It’s Super Bowl Time!



I’ve told my kids from time to time over the past 20 years that life is like football. Since I’ve coached football, basketball, baseball, softball, & track in high schools since 1989, I thought I might take this time to expound on the idea and bring some clarity to the subject, as best I can. But to narrow the topic a little better, I thought I would focus on the analogy;

The Godly family is like a championship football team.

Our Loving Father is, of course, the Owner. Duh, right? I hope you easily agree here, or you might as well stop reading this blog since we disagree of this basic premise and you might get increasingly frustrated. Kind of like a Lamar Hunt if we’re talking about the 1969-70 Super Bowl Champion Kansas City Chiefs. I mean, we might as well talk about them since we can’t watch the current Chiefs right now.

The head coach would be the husband, calling the plays and moving the team across the uncharted territory conquering yard after yard. And hopefully scoring sometimes. That would be the Hank Stram of our organization, if you will. Sometimes I would have to occasionally yell to my kids when they were little, “65 Toss Power Trap,” to score the next touchdown, after which they would just do the blank stare at me with complete confusion all over their faces.


Let me “matriculate” further, in the number two position would be the wife, my defensive coordinator. She does a lot of things for our team that is her half of our team’s success, and doesn’t need any help from me. I would also give her a name from the Super Bowl Champions from those early years, but I don’t think the Chiefs had a defensive coordinator in those days. Just a bunch of coaches under Stram, and they probably did most of the coaching, actually.

“The road to Easy Street goes through the sewer.”  John Madden

And on those tough fourth downs when we only need just a half a yard for the first down, I would go to my wife and talk over the situation of whether we should punt the ball or not. “How does the defense look to you right now, coach? Can we get a stop out of them if we don’t get this first down? Are your players pretty tired? What do you think, coach?” This is a pretty important conversation where communication lines are fully open and a great understanding and appreciation is between us. Hopefully even some mutual love and respect are evident. And then the head coach makes the call. Win or lose that game, it’s on the head coach.

The assistant coaches of the team are also present doing some of the relational stuff for our players. Maybe the pastor of your church, a youth leader, or other men and women from the Body doing some coaching of your players. Maybe even an uncle or aunt or a grandparent that lives in the area could be giving some good coaching advice to your players. All essential components to a contending, play-off bound team.

“Winning isn’t everything, wanting to win is.”   Vince Lombardi

Now, here are the players. The quarterback is your first born, probably. Or in my case, I think I have two quarterbacks on my team since my first born is a girl and the second was a boy. I know, kind of weird. But they both have the competitive edge that is necessary, plus the brains behind deciding who gets the ball on some plays, always with the head coach’s permission to call the audible at the line, if needed. Kind of like the great, Lenny Dawson, one of the greatest QBs of all time, in many eyes.

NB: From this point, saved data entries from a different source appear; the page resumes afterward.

{"formula": "rhombohedral BiSnSbTe₄", "sg": "#166", "xc": "LAK", "calculated direct band gap [eV]": 0.591}
{"formula": "orthorhombic Ru₃Pd", "sg": "#44", "xc": "PBEsol", "volume [Å³ per atom]": 13.6}
{"formula": "monoclinic Ni₄PtCo₂", "sg": "#12", "xc": "EAM (force field)", "volume [Å³ per atom]": 11.6}
{"formula": "bcc molybdenum", "xc": "PBE", "electronic density of states near the Fermi level (within about 0.2 eV) [states/eV per atom]": 0.632, "Fermi-surface average of v_F [10⁵ m/s]": 7.824}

Simulation summary

Compound	Symmetry	Case	Method	Volume [Å³ per atom]	experiment
elpasolite Cs2F6KY	-	-	r2SCAN	21.0	volume = 21.06 Å³/atom (diffraction)
Fe2MoO4	Imma	-	r²SCAN+U	11.7	-
HfZrCl8	P2	-	r²SCAN+rVV10	27.0	-
B6MgTi2	R-3m	-	PBE	8.9	-
CoFe4Li2O8	P1	-	r²SCAN+U	12.2	-
CsCeCuS3	Cmcm	-	PBE	27.6	-
BaCl5Fe	C2/c	-	r2SCAN	25.7	-
AlHfSc	P6_3/mmc	-	PBE	20.5	-
PbAuO2Br	Cmcm	-	r²SCANh	20.6	-
Al2B2BaO7	C2	-	r2SCAN	14.5	-
Li5N3Ti	Imm2	-	r2SCAN	9.4	-
Ru3Si2Y	P6/mmm	-	r2SCAN	16.0	-
At4ClCs5	Amm2	no spin	r²SCAN+rVV10	48.3	-
Fe3LiO8V2	C2/m	-	r²SCAN+U	10.3	-
tin monoxide	Pbca	-	PBE	22.3	SnO (P4/nmm): volume = 17.48 Å³/atom (diffraction)
CdP8Te	P2	-	r²SCAN+rVV10	23.6	-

Simulation summary

According to GGA-PBEsol, TaRe2 (space group I4/mmm, #139) has a density of 19.70 g/cm³, a mean distance to the nearest neighbour of 2.718 Å, a lattice constant a of 3.150 Å, a lattice constant c of 9.398 Å and a mean distance from the Re site to its 8 nearest neighbours of 2.726 Å.
According to GGA-PBE, diamond-cubic Ge (space group Fd-3m) has a density of 5.053 g/cm³, a mean distance to the nearest neighbour of 2.494 Å, a lattice constant a of 5.759 Å and a mean distance from the Ge site to its 4 nearest neighbours of 2.494 Å. Measurements on it find a density of 5.32 g/cm³ (diamond, 298 K) and a = 5.657 Å (fcc lattice).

The running backs of the family are the tough ones, where they can take a beating and still make it back to the huddle to get the next play. Wide receivers are the ones that are courageous enough to get up in the air to make that catch, all the while knowing they are about to get pancaked by a d-back. These players always think that you should get them the ball, but there’s just one ball to go around. They sure think a lot of themselves, and maybe they should. And both of these types sure like a party and love to celebrate in the end zone when they get it right. They would go on dancing for hours if the referees would let them.

“If you aren’t going all the way, why go at all?”  Joe Namath

Offensive linemen are mostly the quiet ones, comparatively, where they just carry the big load of marching the team down the field. These children have no need of much attention, and are great protectors of the family. The entire defensive side of the family might be able to be grouped together as players that really know how to adjust. These children can react and respond so quickly to unexpected events that it seems like they knew what was going to happen before it happened.

To wrap up this big, beautiful family are the cheerleaders on the sideline. Friends, cousins, and maybe even some of the Bible study members that your player hangs with is a support system that helps this team win. Maybe even a pet, like the dog, Skip, would be a part of all these cheerleaders that play a role in this wonderful family.


Whatever position you hold on your team, do your part and do it well. Be the best running back or lineman in the league. Maybe you’ll be in the Hall-of-Fame someday and over the next few generations the whole league will talk about your glory days and how good you were. But above all, make your team Owner proud of all that you say and do. It’s His team.